It may sound like a silly joke, but do you know how to tell if a Latino was born in the United States or foreign-born?

The answer may be to look at how often they go online or use cell phones. U.S.-native Latinos do it much more than foreign-born Hispanics — with assimilation and English skills apparently leading to more use of technology.

In fact, the Pew Hispanic Center calls it the "Latino Digital Divide" in two reports it released Wednesday.

"Technology use among foreign-born Latinos continues to lag significantly behind that of their U.S.-born counterparts," said one report based on a nationwide telephone survey of Hispanics.

For example, "while 85 percent of native-born Latinos ages 16 and older go online, only about half (51 percent) of foreign-born Latinos do so," according to the report. And 80 percent of native-born Latinos use cell phones, compared with 72 percent of those who are foreign-born.

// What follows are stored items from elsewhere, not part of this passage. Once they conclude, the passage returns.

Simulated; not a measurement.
{"formula": "MgS", "space_group": "F-43m", "property": "point defect", "of": {"defect": "Mg vacancy"}, "method": {"name": "r²SCAN supercell at one k-point, searched from several starting structures in PBEsol, corrected for its size, and set against HSE06's band edges", "program": "VASP 6.6.1, with our DFT code for the band edges and the permittivity, and pydefect 0.10.1 for the correction", "known_error": "This sort of defect wasn't checked systematically, but donors' levels deeper than 0.1 eV were 0.4 eV from measured ones on average, and anion vacancies' 0.6 eV, and localised holes were up to 0.8 eV too deep; formation energies were 0.5 eV off for Schottky and Frenkel pairs, nearly all in halides, and a like calculation of neutral oxygen vacancies was 0.8 eV off."}, "notes": ["Aligned by the mean electrostatic potential, HSE06's valence-band top lies 0.44 eV below r²SCAN's, and its conduction-band bottom 0.04 eV below r²SCAN's, whose gap is 4.13 eV with the supercell's settings. Unless it is said below, a deep level stays put while those edges move, so its depth changes by that edge's shift.", "The remaining notes are on the crystal's structure and ground state.", "The gap in r²SCAN is typically 20 to 30% too narrow, by our tests."], "caution": "Some of these results are doubtful; see the notes after them.", "structure": {"cell": {"a": 5.663}, "sites": [["Mg", "4a", 0, 0, 0], ["S", "4c", 0.25, 0.25, 0.25]], "relaxed_in": "r²SCAN", "starting_structure": "a calculated one from the Open Quantum Materials Database"}, "values": {"host_band_gap_eV": 4.53, "stable_charges": null, "transition_levels": [{"charges": "0/-1", "above_valence_band_eV": null, "below_conduction_band_eV": null}, {"charges": "-1/-2", "above_valence_band_eV": 2.66, "below_conduction_band_eV": 1.87, "kind": "hole localised at the defect"}], "formation_energy_with_fermi_level_at_valence_band_top_eV": {"+3": 0.74, "+2": 0.92, "0": null, "-1": 4.35, "-2": 7.01}, "formation_energy_with_fermi_level_in_mid_gap_eV": 2.08, "growth_for_these_energies": {"favours_the_defect": "most", "chemical_potentials_from_elements_at_0_K_eV": {"Mg": -3.24}, "in_equilibrium_with": ["solid MgS₂ (structure by analogy)"]}, "opposite_growth": {"chemical_potentials_from_elements_at_0_K_eV": {"Mg": 0.0}, "in_equilibrium_with": ["elemental Mg"], "adds_to_formation_energy_eV": 3.24}, "unpaired_electrons": {"-1": 1, "-2": 0}, "capture_of_a_carrier": {"charge_before": -1, "captures": "electron", "zero_phonon_line_eV": 1.87, "relaxation_energy_eV": 0.67, "mean_phonon_energy_meV": 37, "huang_rhys_factor": 17.9, "classical_barrier_to_nonradiative_capture_eV": 0.53, "emission_peak_if_radiative_eV": 1.19, "emission_width_at_300_K_eV": 0.47}}, "ground_state": {"method": "r²SCAN", "program": "our DFT code", "energy_above_hull_meV_per_atom": 31, "magnetic_order": "none"}, "notes_on_the_results": {"notes": ["Charges from +4 to −2 were calculated, in a supercell of 54 atoms whose images lie 12.0 Å apart. There, at one mean-value k-point, away from Γ, VASP relaxed 41 defect structures with PBEsol, and then, with r²SCAN, the best at each charge that the defect held. A relaxation stops, often at its first step in the second functional, once it is predicted to gain under 4 meV more in the first or 8 meV in the second, and that gain is counted. One that runs out of steps may have up to 50 meV left. The size correction (after Kumagai and Oba) uses a static permittivity of 6.2.", "The level (0/−1) isn't given: a further hole may well be held like the one before it, but this method can't show how deeply. At the level (−1/−2) the hole is localised on a single S (one with 3 Mg neighbours). Its energy is taken from the orbital that it empties, in the distorted cell with that orbital filled, since r²SCAN would spread it out, and moves with the valence-band top from r²SCAN to HSE06.", "At a charge of −2, its 4 nearest S (at first 2.45 Å away) move by under 0.05 Å on average. At a charge of +2, one S atom nearby moves 3.1 Å, into the empty site, and then has 3 S at 2.26 to 2.44 Å. At a charge of +3, with one unpaired electron and 84% of the atoms' spin on two S, one S atom nearby moves 2.6 Å, into the empty site, and then has 2 S at 2.10 Å. At a charge of −1 the defect has the localised hole. 79% of its orbital is on one S. The S's 3 bonds to Mg, of 2.36 Å, lengthen by 0.12 Å. The S moves 0.24 Å relative to those neighbours.", "At a charge of +4 it or the atoms near it can rearrange, but the best such structure that was found misses being stable by 0.22 eV where it comes nearest: one S atom nearby moves 2.1 Å, into the empty site, and then has 2 S at 2.00 to 2.10 Å, while one other S atom moves 2.1 Å towards the site, and 4 atoms have between them formed 3 S–S bonds of 2.00 to 2.10 Å.", "At a charge of −1 the defect can capture an electron from the conduction-band bottom, which frees 1.87 eV. The atoms then move, by 2.4 amu^½ Å in mass-weighted distance, and give 0.67 eV to phonons, so the emission peaks at 1.19 eV. Of that relaxation, 0.27 eV is the correction for the cell's size, mostly for the ions' polarisation beyond it. The motion and its forces are only those within the cell. By the forces that set off that motion, the phonons' mean energy is 37 meV, and so the Huang–Rhys factor is 18. That makes the band 0.37 eV wide at half its height in the cold, and 0.47 eV at 300 K. The two states' parabolas cross 0.53 eV up, which is the classical barrier to capture without light. Any error in HSE06's gap passes into these energies. Stiff modes rule the phonons' mean energy, so the Huang–Rhys factor is a lower bound. In our tests in GaN, this method's emission peaks were 0.15 to 0.9 eV too low.", "At a charge of +4 and +2 at least one starting structure didn't settle, or rearranged the whole cell, and is left out. At a charge of 0 or above, the vacancy's holes can bond the anions around it in many ways. So further starting structures brought those anions together, or moved one towards the empty site. The most promising new structures, if any, were also relaxed in r²SCAN, and count where it finds them clearly lower. A still lower one isn't ruled out.", "These further numbers aren't settled. A state at a charge of 0 isn't counted, since this method can't put a further, loosely held hole on the same footing as the trapped first one. If it is counted, then by r²SCAN's own states, at +4, +3, +2, +1, 0, −1 and −2, without the trapped one, (+2/0) lies 1.23 eV above the valence-band top, and (0/−1) lies 1.51 eV above the valence-band top.", "By this method a hole also traps itself in the perfect crystal, by 0.23 eV, so no more than the rest of its depth binds it to the defect. Whether a charge more positive than 0 is stable isn't known, since that turns on an energy that this method can't give.", "These numbers aren't settled, and are only for information. The charges that came out stable are +3, +2, −1 and −2. With the Fermi level at the valence-band top, the formation energy came out at 0.96 eV at a charge of +4, 2.35 eV at +1 and 4.10 eV or less at 0. A bound isn't a run's energy, but that of the next charge with a weakly bound carrier added. Counted from the valence-band top, the runs put the level (+3/+2) at 0.18 eV and the level (+2/−1) at 1.14 eV.", "With the Fermi level less than 1.02 eV below the conduction-band bottom its energy is below zero, so it would form until it had pushed the Fermi level back.", "The size correction reaches 2.1 eV, so the energy at a charge of +3 is less sure. At a charge of +2 it has in effect become S on Mg's site beside a vacancy of S. No barrier to that change was calculated, so a plain vacancy may persist, with other levels. Only the nearest neighbours are listed, so longer bonds may be left out. HSE06 often makes so wide a gap too narrow, by a few tenths of an eV or, in the widest, by over 2 eV, so levels may lie further from one edge or both than is given, and one just inside the true gap may be missed. The edges' error also passes into the formation energies of charged states, and of those with a shallow or localised carrier.", "The remaining notes are on the crystal's structure and ground state.", "The crystal lies 31 meV per atom above another structure of this formula, a measured one (COD 9008672) in space group Fm-3m."]}, "run_times": {"this_property": ["Our DFT code, r²SCAN single point (2 atoms, 6×6×6 k-mesh): 3 s on 4 vCPUs (Intel Xeon Platinum 8488C).", "Our DFT code, HSE06 single point with band energies (2 atoms, 5×5×5 k-mesh, bands at 2 k-points): 6 s on 16 vCPUs (AMD EPYC).", "Our DFT code, r²SCAN single point with band energies (2 atoms, 7×7×7 k-mesh, bands at 4 k-points): 3 s on 4 vCPUs (AMD EPYC 9R45).", "Our DFT code, r²SCAN DFPT Γ-point phonons, permittivity and Born charges with their ground state (2 atoms, 6×6×6 k-mesh, further k-points of its own for the field's response): 6 s on 4 vCPUs (Intel Xeon 6975P-C).", "pydefect, finite-size charge corrections, 49 runs: 2 to 3 s each on 4 vCPUs (AMD EPYC), summing to 1.7 min.", "Its runs, timed or not, include those on the perfect crystal, and any on an element, but not those behind its hull of competing phases."]}}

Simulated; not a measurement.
{"formula": "ScInO3", "space_group": "P6_3/mmc", "property": "elastic stiffness", "method": {"name": "r²SCAN, from the stresses under strains of about 1% with the atoms relaxed, at 0 K", "program": "dft", "known_error": "In our tests of r²SCAN on semiconductors and insulators without moments, the bulk modulus was typically 6% from the measured one (167 crystals), and the shear modulus 4%, mostly too high (57)."}, "notes": ["The constants are the independent ones, in Voigt's notation, with x along a and y in the plane of a and b.", "The first three moduli are a polycrystal's, as Hill's means of Reuss's and Voigt's bounds, and they give the sound speeds and the Debye temperature. The hydrostatic bulk modulus is a single crystal's, in the limit of zero pressure. The minimum conductivity is Cahill's estimate of what vibrations alone would carry in the same solid fully disordered, at high temperature, and isn't the crystal's.", "An elastically stable crystal can still have unstable vibrations.", "The remaining notes are on the crystal's structure and ground state.", "The gap in r²SCAN is typically 20 to 30% too narrow, by our tests."], "caution": "The crystal's structure or ground state is in some doubt; see the notes after the results.", "structure": {"cell": {"a": 3.434, "c": 12.532}, "sites": [["Sc", "2c", "1/3", "2/3", 0.25], ["In", "2a", 0, 0, 0], ["O", "2b", 0, 0, 0.25], ["O", "4f", "1/3", "2/3", 0.0814]], "relaxed_in": "r²SCAN", "starting_structure": "a calculated one from the Alexandria database"}, "values": {"bulk_modulus_GPa": 171, "shear_modulus_GPa": 65.0, "young_modulus_GPa": 173, "poisson_ratio": 0.33, "elastically_stable": true, "elastic_constants_GPa": {"C11": 275, "C12": 177, "C13": 96.8, "C33": 262, "C44": 69.9}, "density_g_per_cm3": 5.39, "hydrostatic_bulk_modulus_GPa": 169, "bulk_modulus_bounds_GPa": [169, 173], "shear_modulus_bounds_GPa": [62.8, 67.3], "universal_anisotropy_index": 0.38, "bulk_over_shear_modulus": 2.63, "young_moduli_along_x_y_z_GPa": [156, 156, 221], "linear_compressibilities_along_x_y_z_per_TPa": [1.66, 1.66, 2.59], "longitudinal_sound_speed_km_per_s": 6.92, "transverse_sound_speed_km_per_s": 3.47, "mean_sound_speed_km_per_s": 3.9, "debye_temperature_K": 496, "minimum_lattice_thermal_conductivity_W_per_m_K": 1.4}, "ground_state": {"method": "r²SCAN", "program": "dft", "energy_above_hull_meV_per_atom": 89, "magnetic_order": "none"}, "notes_on_the_results": {"notes": ["The remaining notes are on the crystal's structure and ground state.", "Another structure of this formula, one from OQMD in space group R-3, lies 52 meV per atom below the crystal."]}, "run_times": {"this_property": ["r²SCAN relaxation in a fixed cell for the elastic constants, 3 runs (10 atoms, 243 k-points): from 11 s (1 step) to 16 s (3 steps) on 4 vCPUs (AMD EPYC), summing to 40 s.", "r²SCAN relaxation in a fixed cell for the elastic constants, 2 runs (10 atoms, 243 k-points, 4 steps): 10 to 12 s each on 16 vCPUs (AMD EPYC).", "Together these used 8.5 vCPU-minutes."]}}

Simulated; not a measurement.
{"formula": "C15H15CuN2O6P", "space_group": "P-1", "property": "electric field gradients and quadrupole couplings", "method": {"name": "r²SCAN+rVV10", "program": "dft", "known_error": "In our tests on 74 crystals, none a known magnet or with a U, 83 quadrupole couplings lay typically 10% from the measured ones, but small ones can be far off, and in four salts with nearly degenerate d orbitals Fe's Mössbauer splittings were mostly 1.6 to 3 times too large."}, "notes": ["The gradients are for atoms at rest. Vzz is the tensor's principal value of largest size. A coupling is the size of eQVzz/h, for the isotope's tabulated quadrupole moment Q (Stone, IAEA, INDC(NDS)-0833, 2021). A site's number counts its element's sites in the structure's order.", "The gradients are those of the magnetic state, whose order, uneven filling of the orbitals or slight distortion can give a site a gradient or an asymmetry that the structure's symmetry forbids. Where it makes a site's atoms differ, the largest is given. An NQR line leaves out the hyperfine field of that order, which would split it.", "Our tests had no ²H, and no ¹⁴N in a molecule. Where water or a CH₃, NH₃ or NH₄ group turns, a measured coupling is an average, and can be far smaller.", "The remaining notes are on the crystal's structure and ground state.", "r²SCAN binds monovalent Cu in oxides too weakly against divalent Cu and the metal, by about 0.1 eV for each Cu atom in our test against measurement. So it makes Cu₂O unstable against CuO and Cu, though the real one is stable.", "Without a U, the gap in r²SCAN+rVV10 of a compound with moments on an open d shell can be several times too narrow.", "r²SCAN+rVV10 can choose the wrong magnetic order, or give one to a crystal that really has none."], "caution": "Some of these results are doubtful; see the notes after them.", "structure": {"cell": {"a": 7.68, "b": 10.224, "c": 11.447, "alpha": 111.61, "beta": 95.01, "gamma": 109.78}, "sites": [["N", "2i", 0.0732, 0.0685, 0.3264], ["N", "2i", 0.1537, 0.3646, 0.413], ["H", "2i", 0.0739, 0.1519, 0.8135], ["H", "2i", 0.0583, 0.7297, 0.3046], ["H", "2i", 0.1121, 0.5402, 0.3876], ["H", "2i", 0.1913, 0.1168, 0.0464], ["H", "2i", 0.1317, 0.4521, 0.9464], ["H", "2i", 0.1833, 0.277, 0.0952], ["H", "2i", 0.2415, 0.8914, 0.0796], ["H", "2i", 0.2953, 0.9005, 0.5218], ["H", "2i", 0.2681, 0.7564, 0.1323], ["H", "2i", 0.3306, 0.7423, 0.605], ["H", "2i", 0.4443, 0.5528, 0.2228], ["H", "2i", 0.4741, 0.8467, 0.9376], ["H", "2i", 0.4821, 0.1685, 0.6938], ["H", "2i", 0.4989, 0.6645, 0.7441], ["H", "2i", 0.4888, 0.2724, 0.9961], ["Cu", "2i", 0.0132, 0.8116, 0.7525], ["C", "2i", 0.0273, 0.9186, 0.28], ["C", "2i", 0.1047, 0.8534, 0.3476], ["C", "2i", 0.1875, 0.5123, 0.4532], ["C", "2i", 0.1998, 0.1611, 0.4424], ["C", "2i", 0.2342, 0.9467, 0.4657], ["C", "2i", 0.2414, 0.3207, 0.49], ["C", "2i", 0.2864, 0.1064, 0.5166], ["C", "2i", 0.2758, 0.7903, 0.052], ["C", "2i", 0.3099, 0.6232, 0.5727], ["C", "2i", 0.368, 0.4244, 0.6114], ["C", "2i", 0.3697, 0.0364, 0.8654], ["C", "2i", 0.4008, 0.58, 0.652], ["C", "2i", 0.4173, 0.2138, 0.6386], ["C", "2i", 0.4558, 0.3665, 0.6845], ["C", "2i", 0.4725, 0.8263, 0.0249], ["P", "2i", 0.0934, 0.6375, 0.9126], ["O", "2i", 0.0987, 0.3946, 0.0523], ["O", "2i", 0.1038, 0.6757, 0.7969], ["O", "2i", 0.1474, 0.494, 0.8781], ["O", "2i", 0.2026, 0.2037, 0.1259], ["O", "2i", 0.206, 0.9953, 0.8939], ["O", "2i", 0.3973, 0.9719, 0.7585]], "relaxed_in": "r²SCAN+rVV10", "starting_structure": "a measured one from the Crystallography Open Database"}, "values": {"sites": {"N1": {"Vzz_1e21_V_per_m2": -5.77, "asymmetry": 0.04, "isotope": "14N", "quadrupole_coupling_size_MHz": 2.85, "highest_NQR_line_MHz": 2.17}, "N2": {"Vzz_1e21_V_per_m2": -5.65, "asymmetry": 0.02, "isotope": "14N", "quadrupole_coupling_size_MHz": 2.79, "highest_NQR_line_MHz": 2.11}, "H1": {"Vzz_1e21_V_per_m2": 2.78, "asymmetry": 0.06, "isotope": "2H", "quadrupole_coupling_size_MHz": 0.192, "highest_NQR_line_MHz": 0.147}, "H2": {"Vzz_1e21_V_per_m2": 2.78, "asymmetry": 0.06, "isotope": "2H", "quadrupole_coupling_size_MHz": 0.192, "highest_NQR_line_MHz": 0.147}, "H3": {"Vzz_1e21_V_per_m2": 2.8, "asymmetry": 0.05, "isotope": "2H", "quadrupole_coupling_size_MHz": 0.193, "highest_NQR_line_MHz": 0.147}, "H4": {"Vzz_1e21_V_per_m2": 3.4, "asymmetry": 0.11, "isotope": "2H", "quadrupole_coupling_size_MHz": 0.235, "highest_NQR_line_MHz": 0.182}, "H5": {"Vzz_1e21_V_per_m2": 2.2, "asymmetry": 0.13, "isotope": "2H", "quadrupole_coupling_size_MHz": 0.152, "highest_NQR_line_MHz": 0.119}, "H6": {"Vzz_1e21_V_per_m2": 3.27, "asymmetry": 0.12, "isotope": "2H", "quadrupole_coupling_size_MHz": 0.226, "highest_NQR_line_MHz": 0.176}, "H7": {"Vzz_1e21_V_per_m2": 2.76, "asymmetry": 0.04, "isotope": "2H", "quadrupole_coupling_size_MHz": 0.191, "highest_NQR_line_MHz": 0.145}, "H8": {"Vzz_1e21_V_per_m2": 2.81, "asymmetry": 0.05, "isotope": "2H", "quadrupole_coupling_size_MHz": 0.194, "highest_NQR_line_MHz": 0.148}, "H9": {"Vzz_1e21_V_per_m2": 2.77, "asymmetry": 0.04, "isotope": "2H", "quadrupole_coupling_size_MHz": 0.192, "highest_NQR_line_MHz": 0.146}, "H10": {"Vzz_1e21_V_per_m2": 2.76, "asymmetry": 0.06, "isotope": "2H", "quadrupole_coupling_size_MHz": 0.191, "highest_NQR_line_MHz": 0.146}, "H11": {"Vzz_1e21_V_per_m2": 2.79, "asymmetry": 0.07, "isotope": "2H", "quadrupole_coupling_size_MHz": 0.193, "highest_NQR_line_MHz": 0.148}, "H12": {"Vzz_1e21_V_per_m2": 2.71, "asymmetry": 0.03, "isotope": "2H", "quadrupole_coupling_size_MHz": 0.187, "highest_NQR_line_MHz": 0.142}, "H13": {"Vzz_1e21_V_per_m2": 2.76, "asymmetry": 0.07, "isotope": "2H", "quadrupole_coupling_size_MHz": 0.191, "highest_NQR_line_MHz": 0.146}, "H14": {"Vzz_1e21_V_per_m2": 2.69, "asymmetry": 0.05, "isotope": "2H", "quadrupole_coupling_size_MHz": 0.186, "highest_NQR_line_MHz": 0.142}, "H15": {"Vzz_1e21_V_per_m2": 2.72, "asymmetry": 0.04, "isotope": "2H", "quadrupole_coupling_size_MHz": 0.188, "highest_NQR_line_MHz": 0.143}, "Cu": {"Vzz_1e21_V_per_m2": -12.5, "asymmetry": 0.15, "Vzz_axis": "at 84° to its shortest bond (to O)", "isotope": "63Cu", "quadrupole_coupling_size_MHz": 66.3, "highest_NQR_line_MHz": 33.3}, "C1": {"Vzz_1e21_V_per_m2": 3.25, "asymmetry": 0.76}, "C2": {"Vzz_1e21_V_per_m2": 3.05, "asymmetry": 0.2}, "C3": {"Vzz_1e21_V_per_m2": 3.26, "asymmetry": 0.79}, "C4": {"Vzz_1e21_V_per_m2": -2.34, "asymmetry": 0.83}, "C5": {"Vzz_1e21_V_per_m2": 3.89, "asymmetry": 0.14}, "C6": {"Vzz_1e21_V_per_m2": -2.28, "asymmetry": 0.88}, "C7": {"Vzz_1e21_V_per_m2": 2.88, "asymmetry": 0.12}, "C8": {"Vzz_1e21_V_per_m2": 0.55, "asymmetry": 0.47}, "C9": {"Vzz_1e21_V_per_m2": 3.2, "asymmetry": 0.22}, "C10": {"Vzz_1e21_V_per_m2": 2.86, "asymmetry": 0.19}, "C11": {"Vzz_1e21_V_per_m2": 3.85, "asymmetry": 0.53}, "C12": {"Vzz_1e21_V_per_m2": 4.28, "asymmetry": 0.18}, "C13": {"Vzz_1e21_V_per_m2": 3.0, "asymmetry": 0.42}, "C14": {"Vzz_1e21_V_per_m2": 3.1, "asymmetry": 0.35}, "C15": {"Vzz_1e21_V_per_m2": 0.79, "asymmetry": 0.45}, "P": {"Vzz_1e21_V_per_m2": 3.42, "asymmetry": 0.45}, "O1": {"Vzz_1e21_V_per_m2": 7.5, "asymmetry": 0.39, "isotope": "17O", "quadrupole_coupling_size_MHz": 4.64, "highest_NQR_line_MHz": 1.35}, "O2": {"Vzz_1e21_V_per_m2": 8.96, "asymmetry": 0.41, "isotope": "17O", "quadrupole_coupling_size_MHz": 5.55, "highest_NQR_line_MHz": 1.61}, "O3": {"Vzz_1e21_V_per_m2": 10.5, "asymmetry": 0.82, "isotope": "17O", "quadrupole_coupling_size_MHz": 6.53, "highest_NQR_line_MHz": 1.78}, "O4": {"Vzz_1e21_V_per_m2": -12.6, "asymmetry": 0.81, "isotope": "17O", "quadrupole_coupling_size_MHz": 7.82, "highest_NQR_line_MHz": 2.14}, "O5": {"Vzz_1e21_V_per_m2": 10.3, "asymmetry": 0.35, "isotope": "17O", "quadrupole_coupling_size_MHz": 6.35, "highest_NQR_line_MHz": 1.86}, "O6": {"Vzz_1e21_V_per_m2": -14.0, "asymmetry": 0.21, "isotope": "17O", "quadrupole_coupling_size_MHz": 8.65, "highest_NQR_line_MHz": 2.57}}}, "ground_state": {"method": "r²SCAN+rVV10", "program": "dft", "energy_above_hull_meV_per_atom": 185, "magnetic_order": "ferromagnetic", "kind_of_order_is_decided_in_this_method": false}, "notes_on_the_results": {"notes": ["By Löwdin's projections, Cu's d orbitals hold 9.28 electrons, and dxy + dx²−y² − (dxz + dyz)/2 − dz² is −0.59, with z along the axis of Vzz. These counts move charge from anions to cations, so they compare only between sites with like neighbours, and to about 0.03 electron. A positive imbalance makes Vzz more positive, but uneven p orbitals, which aren't counted, often outweigh it.", "Where the asymmetry is near 1, Vzz's sign and axis say little.", "The remaining notes are on the crystal's structure and ground state.", "Its volume ends 5% smaller than in the measured structure from which it began. The calculation leaves out thermal and zero-point expansion.", "The magnetic order is undecided, since the lowest states are too close to rank with confidence."]}, "run_times": {"this_property": ["r²SCAN+rVV10 single point with electric field gradients (80 atoms, 60 k-points, spin-polarised): 2.8 min on 16 vCPUs (Intel Xeon).", "r²SCAN+rVV10 single point (80 atoms, 60 k-points, spin-polarised): 3.7 min on 16 vCPUs (Intel Xeon).", "Together these used 1.7 vCPU-hours."]}}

Gretchen Livingston, senior researcher for the Pew Hispanic Center, wrote that the Internet gap among Hispanics "is due in part to the fact that the native-born are younger on average than their foreign-born counterparts."

But gaps appear even among people in the same age groups, suggesting other factors cause the divide as well, Livingston said. Her study said the more assimilated a Latino is in U.S. culture, by time in the nation or skill with English, the more he or she uses technology.

The study found that English proficiency is closely linked with Internet use. It said 87 percent of Latinos who speak mostly English go online, compared with 77 percent who speak roughly equal amounts of English and Spanish, and just 35 percent of Latinos who speak mostly Spanish.

A second study found that young Latinos ages 16 to 25 make extensive used of mobile technology. Half say they text their friends daily, and 45 percent say they talk daily on a cell phone.

In contrast, only 18 percent say they talk daily with friends by using a landline, and just 10 percent say they e-mail their friends daily.